#### PROBLEM DESCRIPTION
List the three things that, according to the text on property insurance and terrorism risk, "the absence of affordable terrorism insurance coverage may adversely affect".

#### PAGE EXTRACT
· · · · ·

Furthermore, with respect to certain of our properties, including properties held by joint ventures, or subject to triple net leases, insurance coverage is obtained by a third-party and we do not control the coverage. While we may have agreements with such third parties to maintain adequate coverage and we monitor these policies, such coverage ultimately may not be maintained or adequately cover our risk of loss.
The occurrence of a terrorist attack may adversely affect the value of our properties and our ability to generate cash flow.
Our operations are primarily concentrated in the New York metropolitan area. In the aftermath of a terrorist attack or other acts of terrorism or war, tenants in the New York metropolitan area may choose to relocate their business to less populated, lower-profile areas of the United States that those tenants believe are not as likely to be targets of future terrorist activity. In addition, economic activity could decline as a result of terrorist attacks or other acts of terrorism or war, or the perceived threat of such acts. Each of these impacts could in turn trigger a decrease in the demand for space in the New York metropolitan area, which could increase vacancies in our properties and force us to lease our properties on less favorable terms. While under the Terrorism Risk Insurance Program Reauthorization Act of 2015, insurers must make terrorism insurance available under their property and casualty insurance policies, this legislation does not regulate the pricing of such insurance. The absence of affordable terrorism insurance coverage may adversely affect the general real estate lending market, lending volume and the market's overall liquidity and, in the event of an uninsured loss, we could lose all or a portion of our assets. Furthermore, we may also experience increased costs in relation to security equipment and personnel. As a result, the value of our properties and our results of operations could materially decline.

· · · · ·

#### DATA SHOWN
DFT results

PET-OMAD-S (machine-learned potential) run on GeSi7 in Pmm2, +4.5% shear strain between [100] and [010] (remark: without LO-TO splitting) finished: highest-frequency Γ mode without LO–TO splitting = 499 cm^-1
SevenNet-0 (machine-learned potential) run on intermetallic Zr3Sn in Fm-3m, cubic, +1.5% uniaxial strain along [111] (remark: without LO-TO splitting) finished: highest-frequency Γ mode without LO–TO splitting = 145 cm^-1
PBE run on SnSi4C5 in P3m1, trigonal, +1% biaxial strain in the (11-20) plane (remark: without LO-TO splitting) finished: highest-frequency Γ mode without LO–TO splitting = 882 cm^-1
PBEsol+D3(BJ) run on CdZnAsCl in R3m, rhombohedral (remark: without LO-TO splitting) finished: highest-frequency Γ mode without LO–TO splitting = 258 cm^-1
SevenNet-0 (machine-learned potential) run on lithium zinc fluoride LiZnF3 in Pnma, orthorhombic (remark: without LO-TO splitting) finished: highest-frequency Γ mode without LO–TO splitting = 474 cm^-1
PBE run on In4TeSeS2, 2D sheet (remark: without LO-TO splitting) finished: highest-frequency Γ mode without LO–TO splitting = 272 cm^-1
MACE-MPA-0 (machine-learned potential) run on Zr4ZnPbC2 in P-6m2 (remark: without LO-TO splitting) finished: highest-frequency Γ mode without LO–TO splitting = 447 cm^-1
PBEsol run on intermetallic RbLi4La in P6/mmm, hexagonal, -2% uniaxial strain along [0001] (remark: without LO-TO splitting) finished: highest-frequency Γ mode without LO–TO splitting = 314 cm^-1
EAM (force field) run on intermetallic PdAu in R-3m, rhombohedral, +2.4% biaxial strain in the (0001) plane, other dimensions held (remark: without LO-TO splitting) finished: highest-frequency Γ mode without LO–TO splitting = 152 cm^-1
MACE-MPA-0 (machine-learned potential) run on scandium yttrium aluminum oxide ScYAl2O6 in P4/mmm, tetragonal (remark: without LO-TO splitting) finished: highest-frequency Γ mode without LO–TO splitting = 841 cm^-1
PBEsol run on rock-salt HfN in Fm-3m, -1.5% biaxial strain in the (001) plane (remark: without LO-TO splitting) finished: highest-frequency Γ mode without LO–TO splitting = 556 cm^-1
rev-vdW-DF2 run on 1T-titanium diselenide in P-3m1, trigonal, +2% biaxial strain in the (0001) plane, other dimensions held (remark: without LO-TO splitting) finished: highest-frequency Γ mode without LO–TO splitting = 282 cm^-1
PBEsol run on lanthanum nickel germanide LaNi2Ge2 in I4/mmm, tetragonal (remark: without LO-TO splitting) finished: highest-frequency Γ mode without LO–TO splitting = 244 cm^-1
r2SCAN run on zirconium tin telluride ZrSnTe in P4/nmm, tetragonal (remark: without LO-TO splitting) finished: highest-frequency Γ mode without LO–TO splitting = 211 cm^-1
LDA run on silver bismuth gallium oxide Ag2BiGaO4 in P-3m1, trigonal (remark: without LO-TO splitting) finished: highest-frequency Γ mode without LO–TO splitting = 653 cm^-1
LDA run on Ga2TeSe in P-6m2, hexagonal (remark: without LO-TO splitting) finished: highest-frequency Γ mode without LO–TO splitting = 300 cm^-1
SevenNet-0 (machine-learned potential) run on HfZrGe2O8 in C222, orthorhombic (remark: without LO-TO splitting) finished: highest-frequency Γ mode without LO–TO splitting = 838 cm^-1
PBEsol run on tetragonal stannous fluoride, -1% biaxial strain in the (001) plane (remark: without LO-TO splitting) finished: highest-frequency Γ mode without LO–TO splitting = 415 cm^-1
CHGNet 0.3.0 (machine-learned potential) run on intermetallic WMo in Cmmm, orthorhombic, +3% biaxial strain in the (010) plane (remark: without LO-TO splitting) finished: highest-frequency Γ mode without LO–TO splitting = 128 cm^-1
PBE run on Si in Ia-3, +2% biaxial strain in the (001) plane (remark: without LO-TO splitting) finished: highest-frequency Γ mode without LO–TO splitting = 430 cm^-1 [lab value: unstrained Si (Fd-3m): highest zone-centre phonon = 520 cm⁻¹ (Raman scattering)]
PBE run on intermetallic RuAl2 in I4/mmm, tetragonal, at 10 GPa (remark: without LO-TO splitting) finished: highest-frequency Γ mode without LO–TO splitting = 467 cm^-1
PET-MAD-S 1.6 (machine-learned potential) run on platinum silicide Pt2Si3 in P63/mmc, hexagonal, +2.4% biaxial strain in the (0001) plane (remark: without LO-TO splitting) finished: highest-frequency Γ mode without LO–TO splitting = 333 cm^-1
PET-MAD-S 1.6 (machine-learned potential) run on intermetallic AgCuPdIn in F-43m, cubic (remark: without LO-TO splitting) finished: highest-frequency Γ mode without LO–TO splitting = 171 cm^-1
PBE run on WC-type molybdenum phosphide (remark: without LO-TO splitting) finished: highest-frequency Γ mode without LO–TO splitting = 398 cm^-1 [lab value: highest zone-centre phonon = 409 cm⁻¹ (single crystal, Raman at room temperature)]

· · · · ·

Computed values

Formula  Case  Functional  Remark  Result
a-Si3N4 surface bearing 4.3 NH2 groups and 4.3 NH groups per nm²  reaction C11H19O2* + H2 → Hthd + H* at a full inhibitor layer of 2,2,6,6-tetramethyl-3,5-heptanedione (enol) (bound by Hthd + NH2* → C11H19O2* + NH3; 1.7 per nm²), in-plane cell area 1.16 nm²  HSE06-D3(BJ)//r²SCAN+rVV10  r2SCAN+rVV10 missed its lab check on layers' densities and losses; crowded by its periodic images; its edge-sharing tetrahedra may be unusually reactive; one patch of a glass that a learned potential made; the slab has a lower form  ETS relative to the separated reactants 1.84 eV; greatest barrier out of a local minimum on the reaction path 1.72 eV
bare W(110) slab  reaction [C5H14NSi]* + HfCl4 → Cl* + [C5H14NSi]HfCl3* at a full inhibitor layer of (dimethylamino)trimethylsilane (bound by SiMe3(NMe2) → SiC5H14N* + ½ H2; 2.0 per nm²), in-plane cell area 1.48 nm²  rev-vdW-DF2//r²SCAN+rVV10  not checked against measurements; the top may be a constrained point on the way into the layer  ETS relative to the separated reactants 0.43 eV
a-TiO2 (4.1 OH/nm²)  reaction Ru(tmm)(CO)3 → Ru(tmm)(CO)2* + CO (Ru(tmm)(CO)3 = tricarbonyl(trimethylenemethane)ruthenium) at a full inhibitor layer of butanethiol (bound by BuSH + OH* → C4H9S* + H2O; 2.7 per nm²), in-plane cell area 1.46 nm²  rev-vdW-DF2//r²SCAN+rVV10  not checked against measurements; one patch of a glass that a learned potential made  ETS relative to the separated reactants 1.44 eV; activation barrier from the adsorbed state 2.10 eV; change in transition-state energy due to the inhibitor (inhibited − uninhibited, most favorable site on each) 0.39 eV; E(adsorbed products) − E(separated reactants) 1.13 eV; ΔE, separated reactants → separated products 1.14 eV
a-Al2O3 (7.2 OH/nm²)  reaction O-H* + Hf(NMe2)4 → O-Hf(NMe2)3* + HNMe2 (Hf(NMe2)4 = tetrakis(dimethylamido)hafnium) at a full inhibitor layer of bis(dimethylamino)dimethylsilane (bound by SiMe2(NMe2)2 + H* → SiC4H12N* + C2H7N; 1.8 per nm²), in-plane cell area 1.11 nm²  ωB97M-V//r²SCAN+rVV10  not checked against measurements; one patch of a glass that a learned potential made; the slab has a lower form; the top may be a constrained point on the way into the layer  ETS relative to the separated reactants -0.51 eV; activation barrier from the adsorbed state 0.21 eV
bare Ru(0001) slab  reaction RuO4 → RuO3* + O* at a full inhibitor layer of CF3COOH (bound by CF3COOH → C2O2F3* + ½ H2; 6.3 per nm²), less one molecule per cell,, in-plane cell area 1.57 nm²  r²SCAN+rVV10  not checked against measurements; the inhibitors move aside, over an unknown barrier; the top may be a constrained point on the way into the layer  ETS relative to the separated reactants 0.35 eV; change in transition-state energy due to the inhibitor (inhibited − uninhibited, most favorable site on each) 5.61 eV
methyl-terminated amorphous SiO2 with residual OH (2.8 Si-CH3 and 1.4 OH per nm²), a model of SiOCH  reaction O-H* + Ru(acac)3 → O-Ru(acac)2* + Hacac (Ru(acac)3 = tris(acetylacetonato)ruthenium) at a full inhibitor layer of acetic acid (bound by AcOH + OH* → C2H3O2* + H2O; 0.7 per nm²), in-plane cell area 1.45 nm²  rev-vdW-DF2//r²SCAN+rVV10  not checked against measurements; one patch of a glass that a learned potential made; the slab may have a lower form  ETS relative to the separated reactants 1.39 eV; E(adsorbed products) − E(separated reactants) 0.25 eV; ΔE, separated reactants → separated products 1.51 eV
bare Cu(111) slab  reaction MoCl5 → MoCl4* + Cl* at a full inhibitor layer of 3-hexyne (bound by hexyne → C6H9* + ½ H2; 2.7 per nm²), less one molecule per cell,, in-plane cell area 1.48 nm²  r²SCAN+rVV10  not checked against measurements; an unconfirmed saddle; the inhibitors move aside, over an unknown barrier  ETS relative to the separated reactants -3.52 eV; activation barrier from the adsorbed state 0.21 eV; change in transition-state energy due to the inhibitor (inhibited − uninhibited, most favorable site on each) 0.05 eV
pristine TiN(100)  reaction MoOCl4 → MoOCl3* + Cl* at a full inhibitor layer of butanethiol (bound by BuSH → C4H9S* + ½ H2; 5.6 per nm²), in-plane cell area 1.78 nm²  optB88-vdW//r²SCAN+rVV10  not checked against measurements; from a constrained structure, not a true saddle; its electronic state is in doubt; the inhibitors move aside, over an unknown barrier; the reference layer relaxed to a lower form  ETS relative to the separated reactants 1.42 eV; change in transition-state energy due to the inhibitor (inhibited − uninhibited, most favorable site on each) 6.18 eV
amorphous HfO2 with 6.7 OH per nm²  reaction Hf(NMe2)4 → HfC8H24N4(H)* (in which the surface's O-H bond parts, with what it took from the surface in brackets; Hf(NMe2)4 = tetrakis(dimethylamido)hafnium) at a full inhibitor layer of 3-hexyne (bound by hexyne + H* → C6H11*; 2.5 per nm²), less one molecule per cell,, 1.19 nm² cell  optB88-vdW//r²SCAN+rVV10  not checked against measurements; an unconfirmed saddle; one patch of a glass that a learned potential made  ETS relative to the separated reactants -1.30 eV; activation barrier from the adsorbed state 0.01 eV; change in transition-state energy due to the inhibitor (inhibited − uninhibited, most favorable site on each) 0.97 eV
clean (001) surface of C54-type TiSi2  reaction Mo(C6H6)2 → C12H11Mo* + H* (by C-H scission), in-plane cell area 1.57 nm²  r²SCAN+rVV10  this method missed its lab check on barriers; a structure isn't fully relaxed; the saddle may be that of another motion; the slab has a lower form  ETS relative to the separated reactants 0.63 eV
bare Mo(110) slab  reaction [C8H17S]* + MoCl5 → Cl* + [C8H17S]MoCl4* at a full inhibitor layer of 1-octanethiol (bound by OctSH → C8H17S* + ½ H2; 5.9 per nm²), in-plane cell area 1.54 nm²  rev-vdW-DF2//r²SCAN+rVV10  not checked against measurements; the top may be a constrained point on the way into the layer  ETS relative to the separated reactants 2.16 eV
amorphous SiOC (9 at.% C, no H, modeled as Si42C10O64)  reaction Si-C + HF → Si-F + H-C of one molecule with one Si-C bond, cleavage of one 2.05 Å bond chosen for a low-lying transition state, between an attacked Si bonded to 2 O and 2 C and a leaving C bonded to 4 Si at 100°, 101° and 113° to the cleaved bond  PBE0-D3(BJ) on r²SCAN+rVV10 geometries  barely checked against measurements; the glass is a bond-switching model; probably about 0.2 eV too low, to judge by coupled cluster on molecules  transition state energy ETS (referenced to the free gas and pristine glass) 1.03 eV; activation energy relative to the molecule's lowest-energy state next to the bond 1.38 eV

· · · · ·

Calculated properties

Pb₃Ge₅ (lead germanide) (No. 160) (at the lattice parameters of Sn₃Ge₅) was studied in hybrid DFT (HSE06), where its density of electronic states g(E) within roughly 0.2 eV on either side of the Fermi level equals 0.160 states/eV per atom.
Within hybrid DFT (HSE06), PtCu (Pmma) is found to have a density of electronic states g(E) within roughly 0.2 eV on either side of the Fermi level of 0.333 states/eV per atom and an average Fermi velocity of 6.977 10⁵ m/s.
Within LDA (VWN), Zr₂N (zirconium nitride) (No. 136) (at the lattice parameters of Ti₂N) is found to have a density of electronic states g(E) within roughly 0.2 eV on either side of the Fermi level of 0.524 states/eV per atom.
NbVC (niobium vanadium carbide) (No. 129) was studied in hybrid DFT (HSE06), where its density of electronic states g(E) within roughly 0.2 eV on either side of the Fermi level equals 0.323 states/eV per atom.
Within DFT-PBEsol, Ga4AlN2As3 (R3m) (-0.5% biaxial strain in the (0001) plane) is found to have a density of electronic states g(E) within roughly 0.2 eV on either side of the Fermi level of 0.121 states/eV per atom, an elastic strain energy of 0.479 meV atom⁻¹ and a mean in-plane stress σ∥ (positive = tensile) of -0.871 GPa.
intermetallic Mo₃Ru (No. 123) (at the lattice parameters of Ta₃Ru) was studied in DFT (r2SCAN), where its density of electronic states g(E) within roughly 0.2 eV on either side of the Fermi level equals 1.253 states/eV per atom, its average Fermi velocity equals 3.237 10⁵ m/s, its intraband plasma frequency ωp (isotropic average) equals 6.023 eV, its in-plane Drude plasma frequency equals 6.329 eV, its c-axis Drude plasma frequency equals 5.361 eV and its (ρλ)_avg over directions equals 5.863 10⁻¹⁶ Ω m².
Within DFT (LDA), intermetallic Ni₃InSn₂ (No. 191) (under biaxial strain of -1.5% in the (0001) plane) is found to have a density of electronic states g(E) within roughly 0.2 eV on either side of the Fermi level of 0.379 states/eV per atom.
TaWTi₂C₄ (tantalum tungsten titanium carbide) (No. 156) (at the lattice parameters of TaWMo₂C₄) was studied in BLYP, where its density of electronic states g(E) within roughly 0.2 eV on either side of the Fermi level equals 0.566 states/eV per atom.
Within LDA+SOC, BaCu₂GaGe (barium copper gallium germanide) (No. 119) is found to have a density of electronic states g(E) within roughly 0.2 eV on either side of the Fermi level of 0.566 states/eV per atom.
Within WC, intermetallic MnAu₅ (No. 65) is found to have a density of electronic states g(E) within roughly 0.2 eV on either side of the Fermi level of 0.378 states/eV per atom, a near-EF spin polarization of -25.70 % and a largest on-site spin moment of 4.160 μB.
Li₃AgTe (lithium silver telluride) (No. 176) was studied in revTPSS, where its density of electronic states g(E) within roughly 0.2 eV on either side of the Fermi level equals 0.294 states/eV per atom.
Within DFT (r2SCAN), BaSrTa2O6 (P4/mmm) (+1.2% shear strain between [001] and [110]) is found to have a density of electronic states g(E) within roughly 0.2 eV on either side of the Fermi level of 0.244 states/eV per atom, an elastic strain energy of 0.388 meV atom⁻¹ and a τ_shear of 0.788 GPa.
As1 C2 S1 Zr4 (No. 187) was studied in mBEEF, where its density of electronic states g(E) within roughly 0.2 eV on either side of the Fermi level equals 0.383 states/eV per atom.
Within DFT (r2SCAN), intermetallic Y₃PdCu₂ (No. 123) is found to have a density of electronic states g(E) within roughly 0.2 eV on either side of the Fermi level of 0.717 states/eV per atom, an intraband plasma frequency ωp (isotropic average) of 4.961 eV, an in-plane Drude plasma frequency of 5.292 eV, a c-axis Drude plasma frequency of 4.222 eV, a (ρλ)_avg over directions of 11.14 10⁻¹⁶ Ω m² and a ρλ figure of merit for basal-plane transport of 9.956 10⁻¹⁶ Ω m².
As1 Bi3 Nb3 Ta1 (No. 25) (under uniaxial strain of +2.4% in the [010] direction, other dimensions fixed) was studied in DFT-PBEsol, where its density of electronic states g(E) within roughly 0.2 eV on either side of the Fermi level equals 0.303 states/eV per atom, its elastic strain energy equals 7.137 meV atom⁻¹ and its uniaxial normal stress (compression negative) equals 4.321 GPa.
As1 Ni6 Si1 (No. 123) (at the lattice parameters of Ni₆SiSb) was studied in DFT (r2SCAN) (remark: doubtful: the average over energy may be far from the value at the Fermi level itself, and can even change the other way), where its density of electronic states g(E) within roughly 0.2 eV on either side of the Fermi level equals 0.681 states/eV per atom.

· · · · ·

#### EXERCISE OUTPUT
- the general real estate lending market
- lending volume
- the market's overall liquidity